__EXERCISE INSTRUCTIONS__.
A – Which section of the DataStax planning guide does the forum thread on Cassandra partition sizes cite?
B – Please judge whether each statement agrees with the forum thread on Cassandra partition sizes, answering yes or no and quoting the deciding words exactly: (i) the person asking has found the soft 10MB limit mentioned by Apache; (ii) the person asking would prefer larger partitions and fewer of them per request; (iii) the system stops working for users with 60+Gb partitions.

Reputation: 1431
I'm doing some data modelling for time series data in Cassandra, and I've decided to implement buckets to regulate my partition sizes and maintain reasonable distribution on my cluster.
I decided to bucketise such that my partitions would not exceed a size of 10MB, as I've seen numerous sources that state this as an ideal partition size, but I can't find any information on why 10MB was chosen. On top of this I can't find anything from DataStax or Apache that mentions this soft 10MB limit at all.
Our data can be requested for large periods of time, meaning lots of partitions will be required to service 1 request if the partition sizes remain at 10MB. I'd rather increase the size of the partitions, and have fewer partitions required to service these requests.
Where does this idea of a 10MB partition size come from? Is it still relevant? What would be so bad if my partitions were 20MB in size? Or even 50MB?
With 10MB referenced in so many places, I feel like there must be something to it. Any information would be appreciated. Cheers.
Upvotes: 2
Views: 333
Reputation: 87069
I think that many of these advises are coming from old time, when support for wide partitions weren't very good - it was a lot of pressure on heap when we read data, etc.. Since Cassandra 3.0 the situation heavily improved, but it's still recommended to keep the size on the disk under 100Mb.
For example, DataStax planning guide says in section "Estimating partition size":
a good rule of thumb is to keep the maximum number of rows below 100,000 items and the disk size under 100 MB
In recent versions of Cassandra we can go beyond this recommendation, but it still not advised, although it heavily depends on the access patterns. You can find more information in the following blog post, and this video.
I have seen users with 60+Gb partitions - system still works, but the data distribution is not ideal, so nodes are becoming "hot", and performance may suffer.
Upvotes: 4

__SUPPLIED INFORMATION__.
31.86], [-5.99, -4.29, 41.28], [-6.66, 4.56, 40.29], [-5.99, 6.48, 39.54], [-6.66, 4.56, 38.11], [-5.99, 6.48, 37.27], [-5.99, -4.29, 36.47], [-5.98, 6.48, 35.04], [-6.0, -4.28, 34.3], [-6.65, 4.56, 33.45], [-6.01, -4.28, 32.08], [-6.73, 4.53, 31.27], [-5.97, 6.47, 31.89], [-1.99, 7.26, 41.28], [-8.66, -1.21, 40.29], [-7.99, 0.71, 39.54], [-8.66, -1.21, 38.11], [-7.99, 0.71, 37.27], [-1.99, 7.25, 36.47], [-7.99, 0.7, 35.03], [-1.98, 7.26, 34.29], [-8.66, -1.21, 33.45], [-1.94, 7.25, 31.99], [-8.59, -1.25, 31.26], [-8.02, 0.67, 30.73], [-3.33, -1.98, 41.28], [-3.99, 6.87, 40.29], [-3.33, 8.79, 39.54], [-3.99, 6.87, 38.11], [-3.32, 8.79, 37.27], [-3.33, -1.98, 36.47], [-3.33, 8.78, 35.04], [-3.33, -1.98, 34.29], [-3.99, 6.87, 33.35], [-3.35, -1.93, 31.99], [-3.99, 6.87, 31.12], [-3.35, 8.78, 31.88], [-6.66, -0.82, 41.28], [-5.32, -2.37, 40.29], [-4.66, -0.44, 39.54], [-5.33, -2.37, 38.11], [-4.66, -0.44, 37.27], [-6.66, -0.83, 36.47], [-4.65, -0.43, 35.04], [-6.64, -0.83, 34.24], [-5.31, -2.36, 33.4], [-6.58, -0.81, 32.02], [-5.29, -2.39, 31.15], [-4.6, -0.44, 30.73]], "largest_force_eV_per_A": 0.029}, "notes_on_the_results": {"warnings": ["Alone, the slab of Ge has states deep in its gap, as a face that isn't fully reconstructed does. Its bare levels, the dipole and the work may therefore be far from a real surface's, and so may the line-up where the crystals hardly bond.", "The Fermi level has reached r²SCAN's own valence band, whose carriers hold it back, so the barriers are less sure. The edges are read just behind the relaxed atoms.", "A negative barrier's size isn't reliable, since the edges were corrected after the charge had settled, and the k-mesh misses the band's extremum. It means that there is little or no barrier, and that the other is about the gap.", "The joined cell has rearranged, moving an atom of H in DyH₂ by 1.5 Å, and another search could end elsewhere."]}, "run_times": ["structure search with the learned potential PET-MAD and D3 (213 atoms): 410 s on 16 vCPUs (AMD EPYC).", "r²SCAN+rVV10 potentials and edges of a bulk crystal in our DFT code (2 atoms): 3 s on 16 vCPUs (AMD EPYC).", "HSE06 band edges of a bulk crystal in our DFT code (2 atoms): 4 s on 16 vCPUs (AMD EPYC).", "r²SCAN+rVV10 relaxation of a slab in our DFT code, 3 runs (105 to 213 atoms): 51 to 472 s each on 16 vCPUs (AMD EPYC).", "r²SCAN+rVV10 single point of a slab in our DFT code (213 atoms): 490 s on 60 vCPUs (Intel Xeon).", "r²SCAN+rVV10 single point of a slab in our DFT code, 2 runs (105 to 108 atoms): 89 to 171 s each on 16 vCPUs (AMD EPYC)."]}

...

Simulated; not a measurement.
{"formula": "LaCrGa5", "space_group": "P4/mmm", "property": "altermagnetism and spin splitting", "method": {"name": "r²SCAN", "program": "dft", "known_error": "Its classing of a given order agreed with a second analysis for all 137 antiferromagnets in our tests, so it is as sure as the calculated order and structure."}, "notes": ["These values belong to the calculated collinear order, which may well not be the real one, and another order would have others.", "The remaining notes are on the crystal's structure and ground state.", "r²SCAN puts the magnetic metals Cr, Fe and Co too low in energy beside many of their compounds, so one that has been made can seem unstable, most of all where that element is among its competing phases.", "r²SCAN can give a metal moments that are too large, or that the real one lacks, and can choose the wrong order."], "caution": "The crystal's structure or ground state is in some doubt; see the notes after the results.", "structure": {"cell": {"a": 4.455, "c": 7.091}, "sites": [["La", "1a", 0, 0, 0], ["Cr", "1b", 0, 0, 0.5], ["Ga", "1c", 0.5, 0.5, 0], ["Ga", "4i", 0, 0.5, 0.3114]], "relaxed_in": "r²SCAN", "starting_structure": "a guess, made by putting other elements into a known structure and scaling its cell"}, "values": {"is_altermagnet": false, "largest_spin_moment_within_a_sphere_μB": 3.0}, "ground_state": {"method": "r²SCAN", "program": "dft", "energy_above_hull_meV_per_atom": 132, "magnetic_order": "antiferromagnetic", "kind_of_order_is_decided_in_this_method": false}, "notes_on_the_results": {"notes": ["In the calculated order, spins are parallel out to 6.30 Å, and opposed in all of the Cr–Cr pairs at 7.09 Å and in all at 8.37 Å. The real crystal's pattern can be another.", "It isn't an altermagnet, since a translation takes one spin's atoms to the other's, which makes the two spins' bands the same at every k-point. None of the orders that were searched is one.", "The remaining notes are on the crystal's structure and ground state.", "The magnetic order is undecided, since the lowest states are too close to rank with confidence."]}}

__OUTPUTS FOR THE TASKS__.
A – "Estimating partition size"

B –
(i) No: "I can't find anything from DataStax or Apache that mentions this soft 10MB limit at all"
(ii) Yes: "I'd rather increase the size of the partitions, and have fewer partitions required to service these requests"
(iii) No: "I have seen users with 60+Gb partitions - system still works"